Is outrage over $165M payouts for AIG executive bonuses justified?
News that executives at AIG will receive a cumulative $165 million in bonuses has many Americans and political pundits up in arms, according to ABC News.
The bonuses were part of compensation packages supposedly enacted before AIG lost $65 billion in the final quarter of 2008 and prior to the company receiving more than $170 billion in government “bailout” money. In addition, many of the recipients are the same executives who oversaw the divisions responsible for the huge AIG losses.

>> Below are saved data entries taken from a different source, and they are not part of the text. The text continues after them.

Calculated properties

Task: estimate the DFT-r2SCAN result for Cu6 Ti1 Zn1 (C2/m).
Answer: titanium 3d density of states at the Fermi energy per eV per titanium atom 1.10, copper 3d density of states at the Fermi energy per eV per copper atom 0.087 and zinc 3d density of states at the Fermi energy per eV per zinc atom 0.007

Task: estimate the DFT-r2SCAN result for Ni2 Pt1 Zr1 (P4/mmm).
Answer: zirconium 4d density of states at the Fermi energy per eV per zirconium atom 0.22, nickel 3d density of states at the Fermi energy per eV per nickel atom 0.26 and platinum 5d density of states at the Fermi energy per eV per platinum atom 0.028

Task: estimate the DFT-r2SCAN result for Nb1 Zr1 (Pmmn).
Answer: zirconium 4d density of states at the Fermi energy per eV per zirconium atom 1.12 and niobium 4d density of states at the Fermi energy per eV per niobium atom 1.16

Q: What does DFT-r2SCAN give for Ag1 Au6 Mg5 (Immm)?
A: The silver 4d density of states at the Fermi energy per eV per silver atom is 0.037 and the gold 5d density of states at the Fermi energy per eV per gold atom is 0.046.

Q: What does r2SCAN+rVV10 give for Au3SnBi3 (R-3)?
A: The gold 5d density of states at the Fermi energy per eV per gold atom is 0.098, the tin 5s density of states at the Fermi energy per eV per tin atom is 0.084, the tin 5p density of states at the Fermi energy per eV per tin atom is 0.53, the bismuth 6s density of states at the Fermi energy per eV per bismuth atom is 0.024 and the bismuth 6p density of states at the Fermi energy per eV per bismuth atom is 0.52.

Task: estimate the DFT-r2SCAN result for EuTiV2O8 (C2).
Answer: europium 5d density of states at the Fermi energy per eV per europium atom 0.018, europium 4f density of states at the Fermi energy per eV per europium atom 4.43, titanium 3d density of states at the Fermi energy per eV per titanium atom 0.72, vanadium 3d density of states at the Fermi energy per eV per vanadium atom 0.35 and oxygen 2p density of states at the Fermi energy per eV per oxygen atom 0.033

Task: estimate the DFT-r2SCAN result for Al4 Ca3 Pd4 (Immm).
Answer: calcium 3d density of states at the Fermi energy per eV per calcium atom 0.29, palladium 4d density of states at the Fermi energy per eV per palladium atom 0.16 and aluminum 3p density of states at the Fermi energy per eV per aluminum atom 0.53

Q: What does DFT-r2SCAN give for Ce1 Pb1 Rh1 (P-62m)?
A: The cerium 5d density of states at the Fermi energy per eV per cerium atom is 0.48, the cerium 4f density of states at the Fermi energy per eV per cerium atom is 3.42, the rhodium 4d density of states at the Fermi energy per eV per rhodium atom is 0.36, the lead 6s density of states at the Fermi energy per eV per lead atom is 0.017 and the lead 6p density of states at the Fermi energy per eV per lead atom is 0.51.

Computed values

Within TPSS, trigonal GaBNP in P3m1 (+3.6% equibiaxial strain in (0001)) is found to have a volume of 12.7 Å³ per atom. Within GGA-PBEsol, cubic Nb₃Ni in Pm3̄m is found to have a ρ of 8.834 g/cc, an average distance from each atom to its closest neighbor of 2.820 Å, a unit-cell edge length a of 3.988 Å and a Nb-site bond length averaged over the 12 nearest neighbours of 2.820 Å. Experiment gives it a = 4.11 Å (L1_2, metastable phase). tetragonal B₂NP in P4̄m2 ([001] axis strained by +4.5%, remaining dimensions unchanged) was studied in r²SCAN, where its average distance from each atom to its closest neighbor equals 1.763 Å, its shortest P–neighbor distance in the first coordination shell equals 1.918 Å and its maximum first-shell bond length around phosphorus equals 1.918 Å. Within GGA-PBEsol, GaSb (at 6 GPa) is found to have a Poisson's ratio (Hill) of 0.314, a longitudinal sound velocity v_l (polycrystalline) of 4.494 km/s, an aggregate shear-wave velocity V_S of 2.339 km/s and a Debye temperature from elastic constants of 263.1 K. In experiments on GaSb (F-43m) at ambient pressure, the longitudinal speed of sound is 4.3 km/s, the transverse speed of sound is 2.52 km/s and the Debye temperature is 269 K. In experiments on GaSb (zincblende, F-43m) at ambient pressure, the Poisson's ratio is 0.31.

| formula | symmetry | theory | formation energy per atom [eV/atom] | expt. |
|---|---|---|---|---|
| A15 Ti3Ir | Pm-3n | AM05 | -0.56 | - |
| KIn(TeO3)2 | Pnma | rVV10 | -1.48 | - |
| Cr3B4 | Immm | revPBE+D3 | -0.55 | formation enthalpy = -281.2 kJ/mol (orthorhombic, 298 K) |
| LaNiO2 | P4/mmm | revPBE+D3 | -2.13 | - |
| MnI2 | P-3m1 | rVV10 | -0.37 | formation enthalpy = -242.7 kJ/mol (298 K) |
| C54 titanium disilicide | - | rev-vdW-DF2 | -0.55 | formation enthalpy = -170 kJ/mol (give or take 0.029, by high-temperature calorimetry) |
| B2 ScIr | - | GGA-PBE | -1.02 | formation enthalpy = -179.4 kJ/mol (powder, direct synthesis calorimetry) |
| C14 HfAl2 | P63/mmc | r2SCAN0 | -0.56 | - |
| chalcopyrite silver indium disulfide | - | r²SCAN | -0.58 | - |
| PdTe2 | P-3m1 | GGA-PBE | -0.33 | formation enthalpy = -75.75 kJ/mol (298.15 K, solution calorimetry) |
| α-iron tetraphosphide | - | LDA | -0.51 | - |
| dipotassium disilicate | Cc | PET-OMATPES (a learned potential that was trained on r2SCAN), at its own relaxed structure and not DFT's | -2.74 | formation enthalpy = -2508.7 kJ/mol (monoclinic, 298 K) |
| Tm2CdS4 thiospinel | - | r2SCAN+D3 | -1.98 | - |
| MnP-type nickel monosilicide | Pnma | optB86b-vdW | -0.50 | formation enthalpy = -86.3 kJ/mol |
| RbBa2P5O15 | Pc | optB86b-vdW | -2.58 | - |
| disodium trititanate | P21/m | r2SCAN0 | -3.08 | formation enthalpy = -3479.8 kJ/mol (monoclinic, 298.15 K) |
| langbeinite-type dithallium dicadmium sulfate | - | r2SCAN, corrected for spin-orbit coupling | -1.46 | - |
| D022 TaPd3 | - | SCAN | -0.50 | formation enthalpy = -144.4 kJ/mol (direct synthesis calorimetry at 1473 K) |
| Ni2Si | Pnma | HSE | -0.57 | formation enthalpy = -132 kJ/mol, or -0.455 eV/atom (anti-PbCl2 type, low-temperature form, 298 K) |
| Tl2CdSnSe4 | I-42m | GGA-PBEsol | -0.42 | - |
| hedenbergite (CaFeSi2O6) | - | vdW-DF2 | -2.75 | formation enthalpy = -2839.9 kJ/mol (hedenbergite, 298.15 K) |
| Yb-211 (BaYb2CuO5) | - | PBE0 | -2.67 | - |
| LiBaB9O15 | R-3c | r2SCAN+rVV10 | -2.73 | - |
| Y5Sn3 | P63/mcm | revPBE+D3 | -0.83 | formation enthalpy = -582.4 kJ/mol (calorimetry) |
Calculated properties

Task: estimate the GGA-PBEsol result for rhombohedral ZnSiN$_{2}$ in R3m (remark: doubtful).
Answer: static dielectric constant κ 10.7

Q: What does GGA-PBE give for tetragonal GaBP$_{2}$ in P$\bar{4}$m2 (remark: doubtful: it includes the strain energy of another functional's geometry)?
A: The ΔE$_{mix}$ vs. F$\bar{4}$3m BP and F$\bar{4}$3m GaP is 230.1 meV atom⁻¹.

Q: What does GGA-PBEsol give for NaSrAs in P-62m?
A: The V/N is 26.5 Å³/atom.
In experiments on it, the volume is 27.04 Å³/atom (diffraction).

Task: estimate the GGA-PBEsol result for B1 RbF.
Answer: G$_{VRH}$ 14.44 GPa, E$_{VRH}$ 37.16 GPa, elastic modulus C$_{11}$ 59.70 GPa, elastic modulus C$_{12}$ 13.65 GPa, elastic modulus C$_{44}$ 10.47 GPa and isotropic Poisson ratio (VRH) 0.286
In experiments on it, the shear modulus is 13 GPa (rocksalt), the Young's modulus is 33.35 GPa (NaCl structure, polycrystal, 298 K, Voigt-Reuss-Hill average of single-crystal constants, from single-crystal elastic constants), the C11 is 57 GPa (rock salt, single crystal), the C12 is 14.49 GPa (NaCl type, single crystal, 300 K), the C44 is 9.25 GPa (NaCl structure, single crystal, 298 K, adiabatic, ultrasonic) and the Poisson's ratio is 0.299 (rock salt, 295 K, Hill average of single-crystal constants, ultrasonic pulse).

[DFT-PBEsol] Cu8Sn(001) surface (I4/mmm, no. 139), film thickness 3.7 Å: density of states within about 0.2 eV of the Fermi level = 0.363 states/eV per atom
[DFT-HSE06] BaIrGe (P213), (001) surface, 10.1 Å film (remark: doubtful: it includes the strain energy of another functional's geometry): surface energy = 0.75 J/m2
[PET-OMAD-S (machine-learned potential)] Sr2Mg4InGa3 (P-4m2), neutral In-on-Ga antisite (4-fold site), 30-atom cell, from the pure elements: defect formation energy = -0.14 eV
[GAM] FeNi6 (R-3), (10-11) surface, 12.3 Å film: net moment = 0.99 μB/atom
[DFT (LDA)] Pd5Te(010) surface (Cmmm, no. 65), film thickness 11.5 Å: density of states within about 0.2 eV of the Fermi level = 0.710 states/eV per atom
[rev-vdW-DF2] A15 Mo3Sn, copper at the molybdenum position, 1 of 24 replaced: density of states within about 0.4 eV of the Fermi level = 0.594 states/eV per atom
[DFT-PBEsol] Al6P5As (C222, no. 21): shear modulus (Hill average) = 44.59 GPa, Young's modulus (Hill average) = 113.7 GPa, Poisson's ratio (Hill average) = 0.275, Vickers hardness (empirical estimate) = 6.733 GPa
[DFT-HSE06] SrLa3Rh8 (R3m, no. 160), neutral strontium antisite on the lanthanum site (next to 1 La, 12 Rh and 3 Sr), 36-atom simulation cell, with respect to the elemental phases (remark: doubtful: it includes the strain energy of another functional's geometry): defect formation energy = 1.42 eV
[DFT (LDA)] Pb3Sn2SeTe4 (Imm2) (remark: doubtful: the gap is so narrow that the bands may be inverted): hole mass (harmonic mean over directions) = 0.083 m_e
[DFT-PBEsol] Fe7Ni2, (0001) film, about 7 Å thick ({111} on the underlying cubic axes), with Co for the outermost Fe: work function = 4.41 eV
[DFT-PBEsol] Sc3Ru2Ga (P4/mmm, no. 123): volume = 16.7 Å³/atom
[DFT-HSE06] Mo3Cu4Al4 (Cm, no. 8), neutral aluminum antisite on the molybdenum site (site 3 of 3), supercell of 33 atoms: density of states within about 0.4 eV of the Fermi level = 0.369 states/eV per atom
[PET-OMat-S+D3(BJ) (machine-learned potential)] BiSb3Te6 (Pm, no. 6), 2D slab, 2 layers thick: cleavage energy = 0.39 J/m2
[OFR2] rock-salt thulium monoarsenide: density of states within about 0.2 eV of the Fermi level = 3.205 states/eV per atom, mean Fermi velocity = 1.086 10⁵ m/s, spin polarisation near the Fermi level = -85.86 %, largest spin moment on one atom = 1.576 μB
[GW (G₀W₀@r²SCAN)] Ca2RuH6(111) surface (Fm-3m, no. 225), film thickness 12.3 Å: calculated band gap = 4.09 eV
[DFT-HSE06] MgGa2SnN4 (Pm, no. 6), neutral magnesium antisite on the tin site, supercell of 32 atoms: calculated widest gap near the Fermi level = 1.273 eV, calculated gap between filled and empty levels = 0.000 eV, net spin moment of the cell = 2 μB, largest spin moment on one atom = 0.634 μB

So who is right and who is wrong? According to Lawrence Summers, chairman of President Obama’s National Economic Council, “We are a country of laws.” He said that there is no way to stop the payments. “There are contracts. The government cannot just abrogate contracts.”
If nothing else, the payments should be a huge public relations and policy nightmare for Congress, which passed the AIG bailout and economic stimulus package so quickly that it barely had time to understand exactly what it was voting on. It seems that expediency here was not in the best interest of the country or the economy. Perhaps some thorough discussion and research would have prevented such a scenario.
Still, the entire think stinks, whether it is from the position of AIG using taxpayer money to pay for bonuses, or Congress passing legislation without considering its consequences.
The issue gives more ammo to those who would seek to bring parts of AIG under government control, which I wrote about in a previous blog.
But what can AIG CEO Edward Liddy do to stop or minimize the payments? Should he stop or minimize the payments?